## Required action:
According to the text on the interior of the earth, down to what depth does the velocity of P and S waves increase?

## Given text:
INTERIOR OF THE EARTH
Only upper part of the earth’s crust just below its surface could be known more or less by direct observations. Lower part is beyond the reach of direct observations and our knowledge about it is based upon indirect scientific evidences. These are:
BEHAVIOUR OF EARTHQUAKE WAVES
There is a change in the course and velocity of the waves on crossing the boundaries of different zones inside the earth. There are three (3) types of waves (recorded by seismograph) –
1) P or Longitudinal or Primary Waves.
The velocity of P and S waves increases with depth but only up to 2900 Kilometers. Afterwards S waves do not pass and P waves travels at a reduced velocity.
The L waves do not pass and do not go deeper in the earth.
The S waves can not pass through a liquid and are transmitted only through a rigid body. The velocity of P waves passing through inner core again increases as compared to their passage through the outer core.
This data briefly point out that the inner core of the earth is of solid iron and the outer core has probably the properties of a liquid. It may be concluded that as a whole the earth behaves as a solid even when parts of its interior are reported to be in a plastic pr semi-liquid state.
EVIDENCE FROM METEORITES
The meteorites belonging to our solar family are another source of our information for a better understanding of the earth’s structure. Their outer layer is burnt during their face to the earth. As the strong material of meteorites is similar to those found on the earth’s surface, they are scarcely recognized. But the composition of the meteorites consisting of heaviest materials confirms that similar composition of inner core of the earth.
TEMPRATURE AND PRESSURE INSIDE THE EARTH
The evidence of volcanic eruptions and hot springs indicates the high temperature prevail in the interior of the earth. A progressive rise in temperature with increasing depth is recorded in mines and deep wells all over the world, the average rate of increase being 1°C for every 32 metres of descent. But there is no uniform increase from the surface to the center of the earth.
In upper 100 km, the increase is estimated at 12°C per km. it is 2°C per km in the next 300 km and 1°C per km below it. By this calculation the temperature is actually 2000°C at the core of the earth.
The heat or rise in temperature is the result of internal forces, automatic disintegration or radio-active substances, chemical reaction and other sources keeping the interior hot. It indicates the liquid or perhaps gaseous conditions prevailing at greater depths. But at the same time there is a tremendous increase in the pressure of overlying layers on earth’s interior. Thus, even under extremely high temperature towards the central part pf the earth, the liquid nature of its core has acquired the properties of a solid and is probably in a plastic state.

## Data section:
["Pr", 0.1687, 0.1663, 0.9221], ["O", 0.0523, 0.7327, 0.6914], ["O", 0.9034, 0.9073, 0.9161], ["Ta", 0.8117, 0.302, 0.6571], ["O", 0.5957, 0.5495, 0.8106], ["O", 0.2198, 0.4636, 0.9132], ["O", 0.3383, 0.7375, 0.746]]}, "definitions": "The barrier for holes is the channel's valence edge less the insulator's, and that for electrons is the insulator's conduction edge less the channel's. By our own rule, the glass's valence edge passes over one filled level for every 20 anions, which in oxides usually puts it 0.2 to 0.7 eV under the highest, and with nitrogen can put it further. Its conduction edge passes over up to as many empty levels that are spread over fewer than ten atoms.", "notes_on_the_results": {"known_limit": "Against 12 measured cases on GaN and SiC, ten of this method's conduction edges were within about 0.8 eV, as often high as low. MgO's was about 3 eV too low, and that of an oxide of Al and Ti 1.5 eV too high. So a change in the barrier for electrons between insulators was no better than predicting none. Where our DFT code holds a lanthanide's 4f shell in the core, it uses pslibrary's PAW files with an added f projector. That projector was set by agreement with VASP, so a repeat in VASP isn't wholly independent. "}, "run_times": ["r²SCAN and HSE06 on the channel's crystal in our DFT code (8 atoms): 8 s on 16 vCPUs (Intel Xeon).", "melt, quench and vibrations of the glass with PET-MAD, 6 runs (93 atoms): 1,239 to 1,942 s each on 4 vCPUs (AMD EPYC).", "r²SCAN relaxation of the glass in our DFT code, 6 runs (93 atoms): 182 to 461 s each on 16 vCPUs (AMD EPYC).", "levels of the glass in our DFT code, once with HSE06 and twice with dielectric-dependent PBE0, 6 runs (93 atoms): 188 to 237 s each on 16 vCPUs (AMD EPYC).", "melt and quench of the insulator on the channel with PET-MAD, 10 runs (273 atoms): 677 to 1,231 s each on 16 vCPUs (AMD EPYC, Intel Xeon).", "r²SCAN relaxation of the stack in our DFT code, 10 runs (369 atoms): 244 to 785 s each on 16 vCPUs (AMD EPYC, Intel Xeon)."]}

"top_over_its_two_ends_eV": {"r²SCAN": [0.06, 0.02]}, "top_over_the_lowest_form_eV": {"r²SCAN": 0.23}}, {"hop": 3, "between_forms": ["B", "D"], "atoms_that_move_A": [["Cu", 1.23], ["O", 0.83]], "Cu_at_the_top": {"height_A": 0.42, "neighbours_A": {"O": [1.93, 1.94]}, "next_atom_beyond_those_A": 2.29, "Voronoi_volume_A3": 12.5, "Bader_charge_e": 0.5}, "top_over_its_two_ends_eV": {"r²SCAN": [0.18, 0.07]}, "top_over_the_lowest_form_eV": {"r²SCAN": 0.28}}, {"hop": 4, "between_forms": ["A", "B"], "atoms_that_move_A": [["Cu", 1.99], ["O", 1.14], ["O", 1.12], ["O", 1.0], ["O", 0.99], ["O", 0.94], ["O", 0.88], ["O", 0.8]], "Cu_at_the_top": {"height_A": 0.52, "neighbours_A": {"O": [2.15, 2.33, 2.8], "Cu": [2.33, 2.39, 2.49, 2.49, 2.72], "Si": [2.64]}, "next_atom_beyond_those_A": 3.03, "Voronoi_volume_A3": 12.8, "Bader_charge_e": 0.36}, "top_over_its_two_ends_eV": {"r²SCAN": [0.43, 0.33]}, "top_over_the_lowest_form_eV": {"r²SCAN": 0.43}}], "lowest_route_along_[-101]": {"hops_in_a_repeat": 4, "repeat_A": {"[-101]": 2.53, "[1-21]": 4.38}, "highest_hop": 4, "migration_barrier_eV": {"r²SCAN": 0.43, "PBEsol": 0.42, "RPBE": 0.31}}, "lowest_route_along_[1-21]": {"hops_in_a_repeat": 4, "repeat_A": {"[-101]": 2.53, "[1-21]": 4.38}, "highest_hop": 4, "migration_barrier_eV": {"r²SCAN": 0.43, "PBEsol": 0.42, "RPBE": 0.31}}}], "result": {"in the perfect crystal": {"carried_in_r²SCAN_by": "the Cu vacancy", "activation_energy_eV": {"r²SCAN": 1.96, "PBEsol": 2.07, "RPBE": 1.69}}, "along [-101]": {"carried_in_r²SCAN_by": "the Cu interstitial", "activation_energy_eV": {"r²SCAN": 0.97, "PBEsol": 0.99, "RPBE": 0.98}}, "along [1-21]": {"carried_in_r²SCAN_by": "the Cu interstitial", "activation_energy_eV": {"r²SCAN": 0.97, "PBEsol": 0.99, "RPBE": 0.98}}, "easiest_direction_less_the_perfect_crystal_eV": {"r²SCAN": -0.99, "PBEsol": -1.08, "RPBE": -0.72}, "agreement": "The methods agree on the sign. In r²SCAN, PBEsol and RPBE the activation energy is lower along the interface. They span 0.36 eV, or 33% of the largest.", "log10_rates": {"about": "The common logarithm of (kT/h) exp(−E/kT), per second, with that activation energy as E. The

## Output for this task:
2900 kilometers